> REQUIREMENT: Working from the records below, repeat exactly the lines starting at the line that contains "We ran AMSET" and ending at the line that contains "We ran r2SCAN+rVV10", inclusive.

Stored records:
-*-*-
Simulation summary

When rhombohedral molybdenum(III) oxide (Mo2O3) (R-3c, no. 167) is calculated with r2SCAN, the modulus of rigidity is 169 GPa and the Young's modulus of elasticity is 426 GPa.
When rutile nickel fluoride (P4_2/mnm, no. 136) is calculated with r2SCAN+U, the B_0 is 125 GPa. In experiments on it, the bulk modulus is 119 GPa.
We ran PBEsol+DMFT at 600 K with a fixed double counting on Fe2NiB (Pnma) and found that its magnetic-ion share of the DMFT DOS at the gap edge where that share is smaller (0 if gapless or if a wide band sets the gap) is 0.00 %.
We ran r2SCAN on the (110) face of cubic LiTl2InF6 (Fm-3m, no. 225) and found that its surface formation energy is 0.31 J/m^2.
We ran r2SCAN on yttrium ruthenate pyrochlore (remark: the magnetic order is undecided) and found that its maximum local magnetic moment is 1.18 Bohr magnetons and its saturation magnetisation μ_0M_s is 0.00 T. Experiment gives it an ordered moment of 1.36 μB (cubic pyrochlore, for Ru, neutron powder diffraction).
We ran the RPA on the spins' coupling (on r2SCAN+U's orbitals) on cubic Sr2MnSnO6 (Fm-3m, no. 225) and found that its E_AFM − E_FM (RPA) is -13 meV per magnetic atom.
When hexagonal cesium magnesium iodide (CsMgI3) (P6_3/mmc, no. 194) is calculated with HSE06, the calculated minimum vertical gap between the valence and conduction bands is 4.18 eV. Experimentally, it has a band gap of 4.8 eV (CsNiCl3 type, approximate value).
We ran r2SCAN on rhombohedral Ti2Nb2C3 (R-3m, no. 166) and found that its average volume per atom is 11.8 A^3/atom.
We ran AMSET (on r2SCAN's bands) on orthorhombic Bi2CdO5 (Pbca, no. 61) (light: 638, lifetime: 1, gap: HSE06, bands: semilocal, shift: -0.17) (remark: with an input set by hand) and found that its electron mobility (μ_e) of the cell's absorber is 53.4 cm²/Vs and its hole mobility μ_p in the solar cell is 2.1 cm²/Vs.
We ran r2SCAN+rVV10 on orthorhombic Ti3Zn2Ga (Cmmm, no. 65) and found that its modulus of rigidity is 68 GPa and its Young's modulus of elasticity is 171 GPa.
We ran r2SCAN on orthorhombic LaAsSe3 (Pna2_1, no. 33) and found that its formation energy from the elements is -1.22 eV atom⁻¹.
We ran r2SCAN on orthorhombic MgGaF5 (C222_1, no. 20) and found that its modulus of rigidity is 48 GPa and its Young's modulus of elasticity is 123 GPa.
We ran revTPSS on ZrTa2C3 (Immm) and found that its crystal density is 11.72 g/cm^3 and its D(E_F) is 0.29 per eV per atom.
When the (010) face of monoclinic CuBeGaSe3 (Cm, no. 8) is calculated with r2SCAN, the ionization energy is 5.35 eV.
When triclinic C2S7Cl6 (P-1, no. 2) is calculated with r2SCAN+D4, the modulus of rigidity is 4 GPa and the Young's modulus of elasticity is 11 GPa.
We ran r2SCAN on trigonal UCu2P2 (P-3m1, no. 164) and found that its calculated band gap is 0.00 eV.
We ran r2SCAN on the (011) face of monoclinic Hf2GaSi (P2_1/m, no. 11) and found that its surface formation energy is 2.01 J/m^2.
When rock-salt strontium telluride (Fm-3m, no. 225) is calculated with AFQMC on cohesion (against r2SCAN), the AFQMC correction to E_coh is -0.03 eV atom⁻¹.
-*-*-
> SOLUTION TO THIS TASK:
We ran AMSET (on r2SCAN's bands) on orthorhombic Bi2CdO5 (Pbca, no. 61) (light: 638, lifetime: 1, gap: HSE06, bands: semilocal, shift: -0.17) (remark: with an input set by hand) and found that its electron mobility (μ_e) of the cell's absorber is 53.4 cm²/Vs and its hole mobility μ_p in the solar cell is 2.1 cm²/Vs.
We ran r2SCAN+rVV10 on orthorhombic Ti3Zn2Ga (Cmmm, no. 65) and found that its modulus of rigidity is 68 GPa and its Young's modulus of elasticity is 171 GPa.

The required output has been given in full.